BG won a majority stake in a concession to develop the Gaza field in 2000 and five years later was pursuing plans to sell the gas to Egypt. Pressure from Tony Blair, then the prime minister of Britain, led the company to reopen earlier failed negotiations with Israel for a pipeline development that would land the gas at Ashqelon, a southern Israel coastal city with a petroleum refinery. Israel broke off discussions at a time of heightened tensions during the Palestinian Intifada.
But now Israel urgently needs gas to fuel an economy far bigger and more industrially advanced than that in the Palestinian territories. BG, which discovered the Gaza field, also struck gas off Israel's coast in the 1990s but those fields are smaller and have already been producing for several years. Israel recently began importing gas from Egypt to supplement its offshore supplies. But the gas trade with a traditional political enemy is highly controversial in Egypt, causing concerns in Israel about its vulnerability to interruptions.
This gives the Jewish state a strong incentive for seeking to develop alternative sources of gas. Stacked up against this is its political reluctance to provide a source of funds for Hamas, following the pro-Intifada movement's 2006 election victory. BG holds a 90 per cent interest in the project to develop the Gaza field. That could drop to 60 per cent if the Palestinian Authority, which controls project licensing, exercises its option to take a stake in the development. The Palestinian Investment Fund (PIF), a financial holding company owned mainly by independent Palestinian shareholders, holds 10 per cent of the Gaza Marine project.
Under the terms of the proposed deal with Israel, the Gaza field would supply Israel with about 10 per cent of its annual energy requirements and would generate roughly $1bn of revenue for the PIF - currently the primary vehicle for private investment in Palestinian infrastructure. Other terms would need to include Israeli assurances of uninterrupted gas supplies to Gaza and the West Bank and an uninterrupted flow of funds to Palestinian stakeholders, but sceptics wonder just how ironclad such assurances would be.

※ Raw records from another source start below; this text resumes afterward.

Machine-learning estimates, not calculations

surrogate r2SCAN+rVV10 gives P6222 NbSi2(10-10) on P-6m2 ZrTe(10-10) a work of interfacial separation of 1.38 J m-2.
surrogate r2SCAN+rVV10 predicts that cubic Cu₃Au(110) covered by rhombohedral Sb(0001) has a work of interfacial separation of 1.31 J m-2.
surrogate r2SCAN+rVV10 predicts that hexagonal YCu₅(101̄0) covered by tetragonal NbPd₃(112) has a work of interfacial separation of 3.32 J m-2.
surrogate r2SCAN+rVV10 predicts that P63/mcm Zr5Al3C(10-10) on P-43m Cu3TaSe4(110) (remark: this method failed a lab check: work of separation) has a work of interfacial separation of 1.83 J m-2.
surrogate r2SCAN+rVV10 predicts that rhombohedral KNdS₂(0001) covered by tetragonal FeNi(001) (remark: this method failed a lab check: work of separation) has a work of interfacial separation of 0.35 J m-2.
surrogate r2SCAN+rVV10 predicts that tetragonal TmOI(001) covered by β-NaN₃(011̄2) has a work of interfacial separation of 0.21 J m-2.
surrogate r2SCAN+rVV10 gives orthorhombic Fe₃Al₂Si₄(001) covered by hexagonal Tm(0001) a work of interfacial separation of 3.87 J m-2.
surrogate r2SCAN+rVV10 predicts that L12 ScRh₃(100) covered by tetragonal CoSn₂(110) has a work of interfacial separation of 3.45 J m-2.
Estimated by a model fitted to DFT

1. SiC, Mn on C moving with a neighbouring V_C [+1], 3C: surrogate HSE06 energy barrier for diffusion (excluding formation) 5.89 eV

Machine-learning estimates, not calculations

Q: What does ML-estimated r2SCAN+rVV10 give for the orthorhombic Cu3Sn(021)/tetragonal VNi3(101) interface?
A: The work of separation is 3.84 J/m².

Q: What does ML-estimated r2SCAN+rVV10 give for the corundum-type Cr2O3(0001)/rhombohedral AlF3(10-11) interface?
A: The work of separation is 1.09 J/m².

Task: estimate the ML-estimated r2SCAN+rVV10 result for Fm-3m LaMg3(110) on P42/mnm TiO2(101) (remark: this method failed a lab check: work of separation).
Answer: work of separation 2.09 J/m²

Task: estimate the ML-estimated r2SCAN+rVV10 result for the orthorhombic Nb2C(100)/marcasite-type OsSb2(010) interface (remark: this method failed a lab check: work of separation).
Answer: work of separation 2.41 J/m²

Q: What does ML-estimated r2SCAN+rVV10 give for the cubic BaSe(100)/B1 NaI(110) interface?
A: The work of separation is 0.31 J/m².

Task: estimate the ML-estimated r2SCAN+rVV10 result for P4/mmm NbRu(101) on P-3m1 Ag2F(10-10).
Answer: work of separation 2.88 J/m²

Task: estimate the ML-estimated r2SCAN+rVV10 result for the rhombohedral Ni3C(10-14)/rhombohedral CuRhO2(10-14) interface (remark: this method failed a lab check: work of separation).
Answer: work of separation 3.01 J/m²

Task: estimate the ML-estimated r2SCAN+rVV10 result for the monoclinic MgWO4(110)/cubic ZrO2(110) interface.
Answer: work of separation 2.54 J/m²

Q: What does ML-estimated r2SCAN+rVV10 give for the rhombohedral CaMgC2O6(10-11)/cubic Rb2Se(111) interface?
A: The work of separation is 0.55 J/m².

Task: estimate the ML-estimated r2SCAN+rVV10 result for the fluorite-type DyH2(111)/hexagonal Ta2GaC(0001) interface.
Answer: work of separation 2.7 J/m²

Task: estimate the ML-estimated r2SCAN+rVV10 result for the tetragonal Fe2B(101)/tetragonal BaNb4O6(100) interface.
Answer: work of separation 3.41 J/m²

Q: What does ML-estimated r2SCAN+rVV10 give for the WC-type ZrTe(10-10)/cubic HoTe(100) interface?
A: The work of separation is 0.67 J/m².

The project's other big stumbling block is Israel's reluctance to pay anything close to market price for the Palestinian gas. "We have not been able to agree on a suitable economic framework that would support development of the gas field and the cost of imports into Israel," a BG spokesman said. "Equally, there has not been very much engagement between the governments of Israel and Gaza on issues such as fund flow and assurances of gas supply to Gaza," she said. "If BG is to develop the field, these issues have to be resolved."
In January, frustrated over the lack of progress, BG threatened to close its Israeli office near Tel Aviv and to reopen negotiations with Egypt. But BG said on Thursday it was not in talks with Cairo over alternative markets for the Palestinian gas, which could be liquefied at Egyptian facilities and shipped to Europe or North America. That may be because Israel still exerts significant military control over Gaza's coastal waters under "interim" measures introduced in the 1990s.